Is he truly a Hillary Clinton supporter for the 2016 Democratic Presidential nomination, or is that just lip service to the front-runner? "I definitely think she's the right person for the job. I've always been impressed with her. And people who say we need somebody more 'left,' should remember that when she campaigned against President Obama in 2008, she was more 'left' than he was," says Frank.

But wouldn't he really want to see fellow Bay Stater, Senator Elizabeth Warren, on top of the ticket? "I think Elizabeth is great; after all, she's always nice to me and she called my husband 'that handsome surfer-dude," he notes. "I do think she is a very smart, and I admire that she is so passionate about the issues she advocates for. But I think if she ran right now, that would discredit her advocacy."
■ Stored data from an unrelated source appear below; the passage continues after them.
Ni 1.608 0.238 26.404
Ni 6.09 0.231 26.427
Ni 1.601 4.721 26.427
Ni 6.097 4.728 26.404
Ni 5.295 2.437 27.123
Ni 8.295 3.911 27.119
Ni 0.805 6.927 27.123
Ni 3.806 8.4 27.119
Ge 0.798 2.23 27.359
Ge 3.608 3.911 27.366
Ge 5.287 6.72 27.359
Ge 8.097 8.4 27.366
Ni 2.966 1.568 28.101
Ni 7.488 1.572 28.126
Ni 2.998 6.061 28.126
Ni 7.455 6.058 28.101
Ge 5.315 0.726 28.733
Ge 6.592 3.855 28.688
Ge 0.826 5.215 28.733
Ge 2.103 8.345 28.688
Ni 4.381 3.211 29.382
Ni 8.87 7.701 29.382
Ni 8.883 3.132 29.496
Ni 4.393 7.622 29.496
Ge 2.211 2.367 30.162
Ge 6.7 6.856 30.162
Ge 8.245 0.841 30.277
Ge 3.756 5.331 30.277
Ni 6.353 2.263 30.501
Ni 1.864 6.752 30.501
Ni 3.949 0.927 30.573
Ni 8.438 5.416 30.573
Ni 1.481 0.147 30.805
Ni 5.97 4.637 30.805
Ni 1.612 4.39 31.011
Ni 6.101 8.88 31.011
Ni 0.593 2.281 31.782
Ni 3.873 3.376 31.792
Ni 5.082 6.771 31.782
Ni 8.362 7.866 31.792
Ge 7.755 3.602 32.074
Ge 3.266 8.092 32.074
Ni 7.46 1.263 32.538
Ni 2.97 5.753 32.538
Ge 5.137 1.579 32.595
Ge 0.648 6.068 32.595
Ni 2.719 1.276 32.661
Ni 7.208 5.765 32.661
Ge 0.593 0.394 33.15
Ge 5.082 4.883 33.15

The strained slab of C2 Ni5Ge3(100) alone (36 Ge and 60 Ni atoms), relaxed in r2SCAN+rVV10:
96
Lattice="8.9787 0 0 0 8.9787 0 0 0 26.88" pbc="T T F"
Ge 2.639 0.061 6.679
Ge 7.129 4.551 6.679
Ni 5.019 3.649 7.246
Ni 0.529 8.139 7.246
Ge 2.635 3.36 7.326
Ni 0.302 3.706 7.324
Ge 7.124 7.849 7.326
Ni 4.791 8.195 7.324
Ge 0.021 1.362 7.688
Ge 4.511 5.851 7.689
Ni 3.908 1.535 8.065
Ni 7.199 2.68 8.095
Ni 8.398 6.024 8.065
Ni 2.709 7.17 8.095
Ni 6.153 0.568 8.814
Ni 1.663 5.057 8.814
Ni 1.775 0.315 9.021
Ni 6.264 4.804 9.021
Ni 3.842 4.116 9.344
Ni 8.332 8.605 9.344
Ni 1.319 2.7 9.376
Ni 5.809 7.189 9.376
Ge 8.453 4.124 9.601
Ge 3.963 8.613 9.601
Ge 5.512 2.578 9.661
Ge 1.023 7.067 9.661
Ni 7.761 1.835 10.403
Ni 3.271 6.325 10.403
Ni 3.323 1.759 10.46
Ni 7.812 6.248 10.46
Ge 1.102 1.087 11.138
Ge 2.385 4.225 11.12
Ge 5.591 5.577 11.138
Ge 6.874 8.714 11.12
Ni 0.229 3.383 11.744
Ni 4.756 3.375 11.745
Ni 0.267 7.864 11.745
Ni 4.719 7.873 11.743
Ge 4.104 1.047 12.502
Ge 6.919 2.724 12.486
Ge 8.594 5.537 12.502
Ge 2.429 7.213 12.486
Ni 8.389 1.031 12.734
Ni 2.423 2.531 12.73
Ni 3.899 5.521 12.734
Ni 6.912 7.02 12.73
Ni 1.622 0.237 13.428
Ni 6.111 4.726 13.428
Ni 6.104 0.229 13.451
Ni 1.615 4.719 13.451
Ni 5.309 2.436 14.146
Ni 8.309 3.909 14.143
Ni 0.82 6.925 14.146
Ni 3.82 8.399 14.143
Ge 0.812 2.228 14.383
Ge 3.622 3.909 14.39
Ge 5.301 6.718 14.383
Ge 8.111 8.399 14.39
Ni 2.98 1.567 15.124
Ni 7.502 1.57 15.149
Ni 3.012 6.059 15.149
Ni 7.469 6.056 15.124
Ge 6.606 3.853 15.711
Ge 2.117 8.343 15.711
Ge 5.33 0.724 15.757
Ge 0.84 5.213 15.757
Ni 4.395 3.209 16.406
Ni 8.884 7.699 16.406
Ni 8.897 3.131 16.52
Ni 4.407 7.62 16.52
Ge 2.225 2.365 17.186
Ge 6.714 6.854 17.186
Ge 8.259 0.84 17.3
Ge 3.77 5.329 17.3
Ni 6.367 2.261 17.525
Ni 1.878 6.75 17.525
Ni 3.963 0.925 17.597
Ni 8.452 5.414 17.597
Ni 1.495 0.146 17.829
Ni 5.984 4.635 17.829
Ni 1.626 4.388 18.034
Ni 6.115 8.878 18.034
Ni 0.607 2.28 18.805
Ni 3.887 3.374 18.816
Ni 5.096 6.769 18.805
Ni 8.376 7.864 18.816
Ge 7.77 3.6 19.098
Ge 3.28 8.09 19.098
Ni 7.474 1.262 19.561
Ge 5.151 1.577 19.619
Ni 2.985 5.751 19.561
Ge 0.662 6.066 19.619
Ni 2.733 1.274 19.685
Ni 7.222 5.763 19.685
Ge 0.607 0.392 20.173
Ge 5.096 4.881 20.173

The interface (36 Ge, 54 N, 60 Ni and 54 Ti atoms), relaxed in r2SCAN+rVV10:
204
Lattice="8.9787 0 0 0 8.9787 0 0 0 40.32" pbc="T T F"
N 0.001 0 7.311
N 2.994 0 7.311
N 5.987 0 7.311
N 0.001 2.993 7.311
N 2.994 2.993 7.311
N 5.987 2.993 7.311
N 0.001 5.985 7.311
N 2.994 5.985 7.311
N 5.987 5.985 7.311
Ti 1.496 1.494 7.494
Ti 4.489 1.494 7.494
Ti 7.482 1.494 7.494
Ti 1.496 4.487 7.494
Ti 4.489 4.487 7.494
Ti 7.482 4.487 7.494
Ti 1.496 7.48 7.494
Ti 4.489 7.48 7.494
Ti 7.482 7.48 7.494
N 1.496 1.495 9.475
N 4.489 1.495 9.475
N 7.482 1.495 9.475
Ti 2.991 2.991 9.495
Ti 5.984 2.991 9.495
Ti 8.976 2.991 9.495
N 1.496 4.488 9.475
N 4.489 4.488 9.475
N 7.482 4.488 9.475
Ti 2.991 5.984 9.495
Ti 5.984 5.984 9.495
Ti 8.976 5.984 9.495
N 1.496 7.481 9.475
N 4.489 7.481 9.475
N 7.482 7.481 9.475
Ti 2.991 8.977 9.495
Ti 5.984 8.977 9.495
Ti 8.976 8.977 9.495
Ti 1.494 1.496 11.575
Ti 4.487 1.496 11.575
Ti 7.48 1.496 11.575
N -0.001 2.992 11.604
N 2.992 2.992 11.604
N 5.985 2.992 11.604
Ti 1.494 4.489 11.575
Ti 4.487 4.489 11.575
Ti 7.48 4.489 11.575
N -0.001 5.984 11.604
N 2.992 5.984 11.604
N 5.985 5.984 11.604
Ti 1.494 7.482 11.575
Ti 4.487 7.482 11.575
Ti 7.48 7.482 11.575
N -0.001 8.977 11.604
N 2.992 8.977 11.604
N 5.985 8.977 11.604
Ti 0.001 0.001 13.704
Ti 2.988 0.004 13.703
N 1.498 1.5 13.671
N 4.49 1.496 13.695
N 7.48 1.495 13.675
Ti 0.001 2.991 13.697
Ti 2.995 2.993 13.705
Ti 5.988 2.995 13.7
N 1.498 4.493 13.676
N 4.491 4.487 13.677
N 7.485 4.49 13.681
Ti 0.003 5.987 13.697
Ti 2.996 5.989 13.698
Ti 5.988 5.983 13.703
N 1.495 7.483 13.675
N 4.49 7.483 13.673
N 7.483 7.481 13.679
Ti 5.987 8.977 13.698
N 2.989 0.004 15.836
N 8.977 0 15.833
Ti 1.486 1.507 15.78
Ti 4.503 1.5 15.801
Ti 7.472 1.511 15.786
N 3 2.999 15.846
N 5.99 2.998 15.84
N 8.976 2.995 15.837
Ti 1.475 4.492 15.796
Ti 4.51 4.501 15.785
Ti 7.491 4.502 15.809
N 2.997 5.988 15.809
Ti 1.492 7.461 15.789
Ti 4.51 7.485 15.79
Ti 7.485 7.466 15.797
N 5.991 8.976 15.83
N 0.002 5.987 15.858
N 5.992 5.986 15.861
N 1.502 1.494 17.837
N 1.541 4.519 17.838
N 4.453 7.484 17.823
Ti 2.961 0.003 17.862
Ti 8.975 0.006 17.874
N 4.482 1.496 17.939
N 7.487 1.466 17.854
Ti 0.013 2.962 17.915
Ti 2.977 3.008 17.876
Ti 5.976 3.008 17.933
N 4.494 4.488 17.91
N 7.489 4.491 17.899
Ti 3.035 5.979 17.864
N 1.481 7.526 17.862
N 7.509 7.483 17.901
Ti 5.99 8.962 17.894
Ti 0.007 5.989 18.024
Ti 5.997 5.998 17.958
Ni 4.426 1.423 19.888
Ge 5.469 8.08 20.336
Ge 6.747 2.335 20.404
Ge 0.895 3.576 20.374
Ge 2.312 6.647 20.367
Ni 0.179 5.813 20.721
Ni 8.957 1.411 20.775
Ni 4.535 5.89 20.759
Ge 2.233 0.945 20.87
Ge 6.819 5.497 20.894
Ge 4.224 3.449 21.203
Ge 8.711 8.027 21.193
Ni 3.554 8.207 21.645
Ni 6.902 0.357 21.706
Ni 2.426 4.75 21.739
Ni 8.004 3.735 21.83
Ni 1.283 2.686 22.597
Ni 1.477 6.944 22.646
Ni 5.788 7.216 22.562
Ni 3.514 1.718 22.695
Ni 5.927 2.442 22.68
Ni 0.941 0.318 22.928
Ni 5.459 4.812 22.878
Ni 8.019 6.307 22.885
Ge 3.653 6.284 23.202
Ge 8.124 1.822 23.281
Ge 5.21 0.29 23.364
Ge 0.723 4.772 23.363
Ni 3.024 3.966 24.027
Ni 7.467 8.525 24.041
Ni 3.018 8.448 24.084
Ni 7.463 3.997 24.158
Ge 2.16 1.847 24.69
Ge 6.603 6.375 24.727
Ge 5.284 3.296 24.78
Ge 0.799 7.755 24.762
Ni 4.446 1.077 25.409
Ni 8.937 1.073 25.387
Ni 4.424 5.58 25.356
Ni 8.943 5.573 25.411
Ge 6.61 0.408 26.124
Ge 8.285 3.221 26.14
Ge 2.121 4.898 26.124
Ge 3.796 7.711 26.14
Ni 2.115 0.215 26.368
Ni 3.591 3.205 26.372
Ni 6.604 4.705 26.368
Ni 8.08 7.694 26.372
Ni 1.307 2.403 27.089
Ni 5.803 2.41 27.066
Ni 1.313 6.9 27.066
Ni 5.796 6.893 27.089
Ni 5 0.12 27.785
Ni 8.001 1.594 27.781
Ni 0.511 4.609 27.785
Ni 3.511 6.083 27.781
Ge 3.314 1.594 28.028
Ge 4.993 4.402 28.021
Ge 7.803 6.083 28.028
Ge 0.503 8.892 28.021
Ni 2.74 3.749 28.693
Ni 7.15 3.828 28.686
Ni 7.229 8.238 28.693
Ni 2.66 8.317 28.686
Ge 6.28 1.639 29.394
Ge 0.547 2.889 29.403
Ge 1.791 6.129 29.394
Ge 5.036 7.379 29.403
Ni 8.712 0.721 30.096
Ni 4.119 0.82 30.1
Ni 4.223 5.21 30.096
Ni 8.608 5.31 30.1
Ni 7.712 2.839 30.849
Ni 3.223 7.328 30.849
Ge 1.915 0.245 30.889
Ge 3.645 3.009 30.894
Ni 1.758 4.326 30.853
Ge 6.404 4.734 30.889
Ge 8.134 7.498 30.894
Ni 6.248 8.816 30.853
Ni 5.576 1.974 31.882
Ni 0.879 2.187 31.877
Ni 1.087 6.464 31.882
Ni 5.369 6.676 31.877
Ni 3.146 1.443 32.514
Ni 4.847 4.245 32.517
Ni 7.635 5.932 32.514
Ni 0.358 8.735 32.517
Ge 7.75 1.407 32.8
Ge 0.318 4.353 32.8
Ge 3.26 5.896 32.8
Ge 4.808 8.843 32.8
Ni 7.09 3.608 33.013
Ni 2.52 3.687 33.018
Ni 2.601 8.097 33.013
Ni 7.009 8.177 33.018

The strained slab of C2 Ni5Ge3(100) alone (36 Ge and 60 Ni atoms), relaxed in r2SCAN+rVV10:
96
Lattice="8.9787 0 0 0 8.9787 0 0 0 25.92" pbc="T T F"
Ge 6.792 2.236 6.572
Ge 0.961 3.518 6.584
Ge 2.303 6.725 6.571
Ge 5.45 8.007 6.584
Ni 4.722 1.26 7.075
Ni 0.233 5.75 7.075
Ge 2.325 1.05 7.234
Ni 0.016 1.45 7.169
Ge 6.814 5.539 7.234
Ni 4.505 5.94 7.169
Ge 4.316 3.529 7.49
Ge 8.806 8.018 7.489
Ni 6.926 0.277 7.987
Ni 8.021 3.705 8.022
Ni 2.437 4.766 7.987
Ni 3.531 8.194 8.022
Ni 1.303 2.703 8.923
Ni 5.792 7.192 8.923
Ni 5.987 2.441 8.96
Ni 1.497 6.93 8.96
Ni 0.995 0.316 9.239
Ni 3.551 1.838 9.183
Ni 5.485 4.805 9.239
Ni 8.041 6.328 9.183
Ge 8.145 1.789 9.536
Ge 3.656 6.278 9.536
Ge 5.211 0.29 9.62
Ge 0.722 4.78 9.62
Ni 2.983 4.032 10.351
Ni 7.513 3.957 10.42
Ni 3.024 8.446 10.42
Ni 7.472 8.521 10.351
Ge 2.154 1.881 11.051
Ge 5.305 3.269 11.074
Ge 6.643 6.371 11.051
Ge 0.816 7.758 11.074
Ni 4.478 1.073 11.702
Ni 8.954 1.08 11.669
Ni 4.465 5.569 11.669
Ni 8.967 5.562 11.702
Ge 6.64 0.407 12.434
Ge 2.151 4.897 12.434
Ge 8.315 3.221 12.451
Ge 3.825 7.71 12.451
Ni 2.144 0.215 12.678
Ni 3.621 3.204 12.683
Ni 6.634 4.704 12.678
Ni 8.11 7.694 12.683
Ni 1.336 2.402 13.399
Ni 5.833 2.41 13.376
Ni 1.343 6.899 13.376
Ni 5.826 6.892 13.399
Ni 5.03 0.119 14.095
Ni 8.03 1.593 14.091
Ni 0.541 4.609 14.095
Ni 3.541 6.082 14.091
Ge 3.344 1.593 14.338
Ge 5.023 4.401 14.331
Ge 7.833 6.082 14.338
Ge 0.533 8.891 14.331
Ni 2.769 3.748 15.004
Ni 7.179 3.827 14.996
Ni 7.259 8.237 15.004
Ni 2.69 8.317 14.996
Ge 6.31 1.639 15.705
Ge 0.576 2.889 15.713
Ge 1.82 6.128 15.705
Ge 5.066 7.378 15.713
Ni 8.742 0.72 16.406
Ni 4.148 0.82 16.41
Ni 4.253 5.209 16.406
Ni 8.638 5.309 16.41
Ge 1.945 0.244 17.199
Ni 7.742 2.838 17.159
Ge 3.675 3.008 17.205
Ni 1.788 4.325 17.163
Ge 6.434 4.733 17.199
Ni 3.253 7.327 17.159
Ge 8.164 7.497 17.205
Ni 6.278 8.815 17.163
Ni 5.606 1.974 18.193
Ni 0.909 2.186 18.187
Ni 1.117 6.463 18.193
Ni 5.398 6.676 18.187
Ni 3.175 1.442 18.824
Ni 4.877 4.245 18.827
Ni 7.665 5.932 18.824
Ni 0.387 8.734 18.827
Ge 7.78 1.406 19.111
Ge 0.348 4.353 19.111
Ge 3.29 5.895 19.111
Ge 4.838 8.842 19.111
Ni 7.12 3.607 19.324
Ni 2.549 3.687 19.328
Ni 2.631 8.097 19.324
Ni 7.039 8.176 19.328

Speaking of Presidents, does Frank think we'll ever see a gay President? Or a Jewish one? (He considers himself a non-observant Jew). "I don't think being Jewish is that much of an issue any more. We saw that when Joe Lieberman ran for Vice-President," he says. "But being gay is definitely the last barrier. I don't expect to see one in my time. Maybe in 30 years. Maybe more. I think the hardest thing for people in this country to accept is the idea of a 'First Man.'"

Nope, Barney Frank isn't running for President. Or anything else (other than the occasional plane, train or automobile). "I am 75 and I've seen too many people stay too long in politics. Plus, my energy level isn't the same as it was. I can't do 80 percent of what I did 20 years ago. I can't even imagine the idea of working for three works in a row without a day off," he says.

"In the next few years, my goals are to make a lot of money through giving speeches, being on television, and through this book. And then I really just want to be able to relax, which means reading a lot, going to the gym for an hour day, socializing with friends and family, and being with Jim. I didn't really know how to have a relationship until I came out of the closet around 15 years ago."